Saturday, December 30, 2006

Keeping Christ in Christmas?

I got to read a Christmas letter from a childhood pastor, now retired, which he sent to my mother when I went to visit her yesterday. It was really sad for me. He is a pastor who never, to my recollection, taught or proclaimed the gospel to me. His letter seemed to fit that. It had no sort of Christmas greeting and almost no religious content. The best he could muster was an expression of hope for the new year with the politicians changed out to his preferred party. He hoped that it would be a better year for the world. That was his hope for the future. Life on earth would get better and it would come through human effort and change. How wrong of him not to focus on the fact that our hope should only be placed on God and the new life to come that He secured for us through the innocent life, death and resurrection of Jesus Christ. I hold no hope for things to get better in this world. They will be indescribably better in the world to come. It won't happen by human effort but is an assured thing based on God's promise.

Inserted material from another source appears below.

Calculated properties

According to r2SCAN+rVV10 shifted to the HSE06 gap, Ba3Al2Bi4 (space group C2/c) has a refractive index at 589 nm (at 3° from a) of 3.81, a refractive index at 589 nm (along b) of 4.12 and a refractive index at 589 nm (nearly perpendicular to the ab plane) of 4.28.

According to r2SCAN+rVV10 shifted to the HSE06 gap, CsK<sub>2</sub>CuS<sub>2</sub> (cesium potassium copper sulfide) (space group Pnnm) has a refractive index at 589 nm (along a) of 2.08, a refractive index at 589 nm (along b) of 1.96 and a refractive index at 589 nm (along c) of 1.91.

According to r2SCAN+rVV10 shifted to the HSE06 gap, Na<sub>2</sub>Al<sub>2</sub>Sb<sub>3</sub> (sodium aluminum antimonide) (space group P2<sub>1</sub>/c) has a refractive index at 589 nm (along c) of 3.56, a refractive index at 589 nm (along a) of 3.98 and a refractive index at 589 nm (along b) of 4.13.

At the r2SCAN+rVV10 shifted to the HSE06 gap level, C<sub>11</sub>H<sub>15</sub>NO (space group P-1) shows a refractive index at 589 nm (at 49° from a) of 1.56, a refractive index at 589 nm (at 21° from b) of 1.73 and a refractive index at 589 nm (at 39° from c) of 1.82.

While on that 2-day trip to my mother's I saw a few yard signs in that town that read "Keep Christ in Christmas." That struck me as odd. Christ is already long gone from Christmas. Maybe you could put Him back, but that doesn't seem likely for a world that thinks it has no use for Him. Maybe it is better to put Christ somewhere else besides Christmas. He gets associated with all the sentimentality of the holiday season when put in Christmas. Perhaps we should bring back Epiphany which was the Eastern Orthodox Church's original date for Christmas. It used to be that congregations had a special worship service on Epiphany. Now it is often transported to the Sunday following. Folks don't even remember on what day Epiphany occurs. Epiphany: the mysteriously incarnate Lord of the universe comes to all people in addition to the Jews. The light has dawned upon a people who were lost in darkness.